Stallone was exhibiting with artist Fernando Botero who is able to sell his work for millions and the actor admitted that he was not in the same league as the Colombian.
He said: “I wouldn’t exactly say I have a following. I’m not just painting for painting’s sake. I want to be truthful.”
The Rambo star has a long association with the art world having employed consultant Barbara Guggenheim to assist him in the acquisition of 19th century bronze work during the 1980s.
Stallone also donated his famous Rocky statue, sculpted by A. Tom Schomberg, to the Philadelphia Art Museum while filming the third instalment of the popular boxing series.
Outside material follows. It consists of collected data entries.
{"formula": "AgAsF4", "sg": "Pmn21, orthorhombic", "xc": "AM05", "electron effective mass [m₀]": 0.81}
{"formula": "ordered Cd0.5Zn0.5Te", "sg": "P-4m2, tetragonal", "case": "+3% uniaxial strain along [110]", "xc": "GLLB-SC", "calculated band gap [eV]": 1.34}
{"formula": "TaMnGe", "sg": "P-62m, hexagonal", "xc": "DFT (PBEsol)", "cell length a [Å]": 6.417, "unit-cell parameter c [Å]": 3.531, "ρ [g/cm3]": 12.21, "average nearest-neighbour interatomic distance [Å]": 2.475}
{"formula": "Co4Ni5", "sg": "I4/mmm", "xc": "PBEsol+DMFT", "long-time d-shell moment in the paramagnet (maximum over sites) [μB]": 0.967, "max. d-shell μ_inst [μB]": 1.658, "mass enhancement factor": 2.357}
{"formula": "AlB6Sb7", "sg": "R3, rhombohedral", "xc": "PET-OMat-S (machine-learned potential)", "remark": "without LO-TO splitting", "highest Γ-point phonon frequency [cm-1]": 572}
{"formula": "BaAg2TlSe4", "sg": "I-42m, tetragonal", "xc": "DFT (PBEsol)", "K_0 [GPa]": 46}
{"formula": "ordered Ba3Mg0.5Hg0.5", "sg": "I4/mmm, tetragonal", "xc": "PET-OMat-S (machine-learned potential)", "heat of formation [eV/atom]": -0.14}
{"formula": "NbAs2", "sg": "C2/m, monoclinic", "case": "started as C2", "xc": "r2SCAN meta-GGA", "V/N [Å^3/atom]": 18.2, "measured": "volume = 18.01 Å³/atom (295 K, diffraction)"}
{"formula": "Cd4SeTeS2", "sg": "Amm2, orthorhombic", "case": "+1.6% biaxial strain in the (100) plane, other dimensions held", "xc": "Stillinger-Weber (force field)", "strain-induced change in total energy [meV/atom]": 5.554, "average in-plane normal stress (+ tensile, − compressive) [GPa]": 1.967}
{"formula": "Zn3Hg2S4Se", "sg": "I-4m2", "xc": "PET-OMat-S (machine-learned potential)", "G_VRH [GPa]": 19.86, "E_Hill [GPa]": 53.49, "stiffness matrix element C11 [GPa]": 95.23, "stiffness matrix element C12 [GPa]": 29.25, "stiffness matrix element C13 [GPa]": 48.94, "stiffness matrix element C33 [GPa]": 80.21}
{"formula": "Lu3Co2Zn", "sg": "P4/mmm, tetragonal", "case": "on the lattice of Y3Co2Zn", "xc": "DFT (PBEsol)", "average nearest-neighbour interatomic distance [Å]": 2.872, "first-shell ⟨d⟩ at the Lu site [Å]": 3.078}
{"formula": "MnCu2Zn", "sg": "P4/mmm, tetragonal", "case": "-1.5% biaxial strain in the (001) plane", "xc": "PBEsol+DMFT", "calculated band gap [eV]": 0.00}
{"formula": "Rb2LiAuH6", "sg": "I4/mmm", "case": "+1% uniaxial strain along [100]", "xc": "HSE06 hybrid DFT", "V/N [Å^3/atom]": 16.6}
{"formula": "CrBrI2", "sg": "Amm2, orthorhombic", "xc": "r²SCAN+rVV10", "remark": "not the ground state", "heat of formation [eV/atom]": -1.03}
{"formula": "CuNbO3", "sg": "P21/c, monoclinic", "case": "+1% biaxial strain in the (001) plane", "xc": "HLE16", "calculated minimum vertical band gap [eV]": 1.064, "measured": "unstrained CuNbO3 (C2/m): smallest direct gap = 2.09 eV (powder, diffuse reflectance)"}
{"formula": "PtZr3S6Se2", "sg": "R-3m", "xc": "r²SCANh", "V/N [Å^3/atom]": 23.3}
{"formula": "Sr2Au4AgSn3", "sg": "P-4m2", "case": "+2% biaxial strain in the (001) plane, other dimensions held", "xc": "HSE06 hybrid DFT", "N(E) within ~0.2 eV of E_F [states/eV per atom]": 0.310, "strain-induced change in total energy [meV/atom]": 7.820, "average in-plane normal stress (+ tensile, − compressive) [GPa]": 2.428}
{"formula": "AgAl2Te4", "sg": "P-42m", "xc": "DFT-LDA", "lowest optical phonon frequency at Γ (imaginary shown as negative) [cm-1]": 50.24}
{"formula": "scheelite-type CaMoO4", "case": "at 2 GPa", "xc": "DFT (PBEsol)", "V/N [Å^3/atom]": 12.5, "measured": "CaMoO4 (I41/a) at ambient pressure: volume = 12.98 Å³/atom (diffraction)"}
{"formula": "AuCu7", "sg": "Fm-3m, cubic", "xc": "r2SCAN meta-GGA", "V/N [Å^3/atom]": 12.4}
{"formula": "InScGe2O7", "sg": "C2", "case": "on the lattice of YScGe2O7", "xc": "r2SCAN meta-GGA", "K_0 [GPa]": 130}
{"formula": "B1 YN", "case": "+1.6% biaxial strain in the (110) plane", "xc": "QSGW", "calculated minimum vertical band gap [eV]": 1.854, "measured": "unstrained YN (Fm-3m): smallest direct gap = 1.45 eV (powder, optical absorption edge)"}
{"formula": "V2WCr2", "sg": "R-3m, rhombohedral", "xc": "r2SCAN meta-GGA", "stiffness matrix element C33 [GPa]": 319.5, "stiffness matrix element C44 [GPa]": 116.5, "ν_VRH": 0.341, "polycrystalline P-wave velocity [km s⁻¹]": 6.042, "S-wave velocity of the polycrystalline material [km s⁻¹]": 2.967, "θ_D from elastic constants [K]": 422.2}
{"formula": "Mn3Co2IrSi6", "sg": "C2/m, monoclinic", "xc": "r²SCAN+rVV10", "V/N [Å^3/atom]": 10.8}
{"formula": "VTe", "sg": "Cmcm, orthorhombic", "xc": "DFT (PBEsol)", "ω_max(Γ) of the simulation cell [cm-1]": 243.7, "largest local spin magnetic moment μ_spin [μB]": 1.853}
{"formula": "Y3In2N5", "sg": "Immm, orthorhombic", "xc": "DFT (PBEsol)", "θ_D from elastic constants [K]": 535.8}
{"formula": "Ir2HgGa", "sg": "P42/mmc", "xc": "MS-B86bl", "Im(ñ) at 193 nm": 2.291}
{"formula": "Hf3Te", "sg": "I-4, tetragonal", "xc": "PET-OMAD-S (machine-learned potential)", "V/N [Å^3/atom]": 21.6}
{"formula": "ordered CdS0.5Se0.5", "sg": "P3m1, trigonal", "xc": "PBEsol+SOC", "electron effective mass [m₀]": 0.08}
{"formula": "LaLuV2O8", "sg": "I-4m2, tetragonal", "xc": "r2SCAN meta-GGA", "cell length a [Å]": 7.251, "unit-cell parameter c [Å]": 6.389, "ρ [g/cm3]": 5.376, "average nearest-neighbour interatomic distance [Å]": 1.823, "shortest La–neighbor distance in the first coordination shell [Å]": 2.393, "maximum first-shell La–neighbour separation r_max [Å]": 2.541}
{"formula": "MnNi7", "sg": "P-6m2, hexagonal", "xc": "DFT-LDA", "heat of formation [eV/atom]": 0.01}
{"formula": "In2Se3", "sg": "R-3m, rhombohedral", "case": "on the lattice of In2S3", "xc": "LDA+SOC", "N(E) within ~0.2 eV of E_F [states/eV per atom]": 0.172}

Although the American is an acclaimed director and writer, Stallone told the Sunday Times that he prefers painting to making movies because using art materials is an individual and personal experience.
He told the newspaper; “Movies are a vision dependent upon three or four hundred people to accomplish it. So there’s great compromising. Whereas painting is all you do. It either soars or it crashes. There’s no one to blame but one person.”
The Oscar nominated actor confessed to the publication that he feels that he uses art materials best when he is in a bad mood because he is able to channel his emotions more effectively.
He said: “I find that the more unhappy you are, the more confused you are, the better your art is. Happy art, it just doesn’t seem to work for me.”
Stallone has helped others use art materials as he previously modelled for figure drawing classes at the New York Academy of Art which lead to the creation of a large sculpture created by Martine Vaugel.